Right at the entrance point to the new Old Town in a 15th century Gothic building called Steinernes House (stone house), this bohemian café is part of the Frankfurt Art Association and its exhibition spaces. The Association was founded in 1829 to support the arts as well as open up arts and culture to the public with regular shows. It holds its own next to eminent neighbours such as the Schirn or Museum of Modern Art and is to this day an important meeting place for the city’s art scene. Sit here and think about Frankfurt’s strong artistic streak which has always counterbalanced its hard-nosed financial outlook.

Bethmann Park

A proper oasis of peace just outside the green belt of the city’s Wallanlagen inner perimeter, Bethmann Park was once the private garden of a renowned Frankfurt banker’s dynasty: Bankhaus Gebrüder Bethmann was founded in 1748 as one of Germany’s oldest private banks and the gardens of the Bethmann residence saw famous visitors such as Napoleon or the Austrian emperor Franz Joseph I. Now the property of the City of Frankfurt, it was opened to the public in 1952 and is a beautifully landscaped space behind thick walls with colourful flowerbeds.
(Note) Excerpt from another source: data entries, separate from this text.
trigonal AlLiRb2H6 (P-3m1), neutral Li vacancy (VLi), 60-atom host supercell
functional: BEEF-vdW
net spin moment of the cell: 0.984 μB
largest spin moment on one atom: 0.033 μB

hexagonal In3As2Sb (P63mc)
functional: SCAN0
calculated widest gap near the Fermi level: 0.374 eV
calculated gap between filled and empty levels: 0.374 eV

Ru4GeSi3 (P4/mmm), As substituting for Ge, 1 in 4
functional: LDA
density of states within about 0.4 eV of the Fermi level: 0.226 states/eV per atom

orthorhombic strontium molybdenum trioxide
functional: r²SCAN
density of states within about 0.4 eV of the Fermi level: 0.384 states/eV per atom

cubic Rh6IrSc (Fm-3m), Sc-site Zr (ZrSc), 1/4 substitution
functional: BLYP
remark: doubtful: it includes the strain energy of another functional's geometry
substitution energy: 0.1 eV

In2S3 (R-3c), (11-20) surface, 9.9 Å film
functional: PBEsol+D3(BJ)
electron affinity: 5.5 eV

cubic Al3MnBa (Pm-3m), Ba-site La (LaBa), 1/8 substitution
functional: r²SCAN
substitution energy: -0.8 eV

orthorhombic MoCr7Ta4 (Cmm2), closely spaced dopants
functional: HSE06
remark: doubtful: it includes the strain energy of another functional's geometry
interaction energy of the pair (negative for attraction): -0.033 eV

tetragonal Cu4PdY5 (P4/mmm), (101)-oriented surface, film thickness 10.1 Å
functional: r²SCAN+D3(BJ)
density of states within about 0.2 eV of the Fermi level: 0.659 states/eV per atom

orthorhombic Pt2Ru5 (Immm)
functional: HSE06
density of states within about 0.2 eV of the Fermi level: 0.802 states/eV per atom

orthorhombic InSnAgSe3 (Cmcm), (110)-oriented surface, film thickness 11.3 Å
functional: r²SCAN
calculated band gap: 0.7 eV

monoclinic Bi4Sb2Se4Te5 (Cm), 2D sheet, 1 monolayer
functional: rVV10
cleavage energy: 0.4 J/m2

orthorhombic Ga4InAs4Sb (Imm2), (010)-oriented surface, film thickness 8.3 Å
functional: PBEsol
ionization energy: 4.6 eV

Hf5Pt3 (P63/mcm), neutral Hf vacancy (8-fold site), 32-atom cell, Pt-rich
functional: SevenNet-0 (machine-learned potential)
formation energy: -0.9 eV

trigonal GaBP2 (P3m1), (11-20)-oriented surface, film thickness 7.0 Å
functional: PBEsol
ionization energy: 5.3 eV

hexagonal Al2InC (P63/mmc), (10-10)-oriented surface, film thickness 13.5 Å
functional: PBEsol
surface energy: 1.4 J/m2

orthorhombic TiNb2HfO8 (Imm2)
functional: PBEsol
volume: 12 Å³/atom

cubic AlFeMnNb (F-43m), Nb-site Ta (TaNb), 1/8 substitution
functional: MACE-MPA-0 (machine-learned potential)
substitution energy: -0.2 eV

TaMo4Se10 (P1)
functional: rVV10
calculated band gap: 0.0 eV

Cu2CdGeSTe3 (Cm)
functional: HSE06
volume: 26 Å³/atom

Hf2Pt2S3Se5, neutral Se vacancy (site 3 of 3) in a sheet, 36-atom cell
functional: PBEsol
remark: doubtful
ionization energy: 5.5 eV

orthorhombic PtPd17Te12 (Amm2)
functional: OFR2
density of states within about 0.4 eV of the Fermi level: 0.560 states/eV per atom

monoclinic AlWO4 (C2/m), (110)-oriented surface, film thickness 9.7 Å
functional: HSE03
remark: doubtful: it includes the strain energy of another functional's geometry
surface energy: 1.5 J/m2

monoclinic Hg6Cd9TeSe14 (Cm)
functional: HSE06
lattice constant a: 14.50 Å
lattice constant b: 13.13 Å
lattice constant c: 10.71 Å

ZB indium(III) phosphide, neutral In vacancy (VIn), 32-atom host supercell
functional: r²SCAN+D3(BJ)
remark: doubtful: the moment doesn't fit the electron count, so bands are partly filled on this k-mesh
net spin moment of the cell: 1.905 μB
largest spin moment on one atom: 0.238 μB

Cd4SSe3 (C2/m), neutral Se vacancy (site 1 of 2), 32-atom cell
functional: HISS
density of states within about 0.4 eV of the Fermi level: 0.102 states/eV per atom

trigonal ordered Ga0.25Al0.75Sb (P3m1)
functional: r²SCAN
calculated widest gap near the Fermi level: 0.787 eV
calculated gap between filled and empty levels: 0.787 eV

tetragonal In3Sc2Sr (P4/mmm), In-site Ag (AgIn) (14-fold site), 1/12 substitution
functional: r²SCAN
density of states within about 0.4 eV of the Fermi level: 0.633 states/eV per atom

CdBa, (110) surface slab, around 9 Å in thickness
functional: PBEsol
lattice constant a: 4.148 Å
lattice constant b: 5.867 Å
mean distance to the nearest neighbour: 3.509 Å
height between the outermost atoms: 5.917 Å

tetragonal Rh8V (I4/mmm)
functional: r²SCAN+SOC
density of states within about 0.2 eV of the Fermi level: 1.035 states/eV per atom

hexagonal Bi3In2Sb (P-6m2)
functional: LDA
density of states within about 0.4 eV of the Fermi level: 0.549 states/eV per atom

tetragonal ULaAs2 (P4/mmm), (110)-oriented surface, film thickness 5.9 Å
functional: PBEsol+SOC
work function: 3.4 eV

An integrated Chinese garden opened in 1990 to commemorate the Tiananmen Square massacre. Sit among the locals who come to read the paper here and think of how the finance world finds its expression in many ways in this city.

DZ Kunstsammlung

And here’s another example of how much money banks have: DZ Bank has assembled a corporate collection of 7,500 works of art by over 800 international artists, featuring a lot of contemporary photography. The bank’s art foyer is a freely accessible exhibition space showcasing the collection. It opened in 2006 on Platz der Republik, a few minutes’ walk from the main station in one of the tower blocks forming DZ Bank’s head offices. Entering up a wide flight of stairs, you are up on the exhibition level where a bar of seats looks out on the street below. Sit here and use the opportunity to charge  your phone at the handy row of sockets while contemplating which piece of art to buy next for your own collection.

Café Karin

It is difficult to escape Goethe, Germany’s greatest literary figure of the modern era, in Frankfurt. The Goethe House is the family residence where he was born in 1749, and is now a place of pilgrimage for people from around the world. Whether you visit it or not, you could take a moment to sit in Café Karin round the corner which is, like the great man himself, a Frankfurt institution (great for breakfast) and think about the writer who has given Faust to the world and, as a poet, playwright, novelist, scientist, statesman, theatre director and critic, was enormously prolific.

Old Jewish Cemetery

The cemetery is hidden behind a long wall on Battonstraße in the southeastern corner of the centre next to the Judengasse site of Frankfurt’s Jewish Museum. Visitors come here to remember the history of Frankfurt’s 800 year old Jewish community, a community that is now Germany’s biggest after Berlin. As the second oldest preserved Jewish cemetery north of the Alps, some tombstones here date back to 1272. Only a fraction of the 6,000 original graves were saved after the cemetery was destroyed by the Nazis, but wandering beneath the trees and seeing the telltale signs of recent visits, it clearly remains a very poignant place of remembrance. Get the key at the museum’s desk against a deposit (usually your ID). Free of charge entry.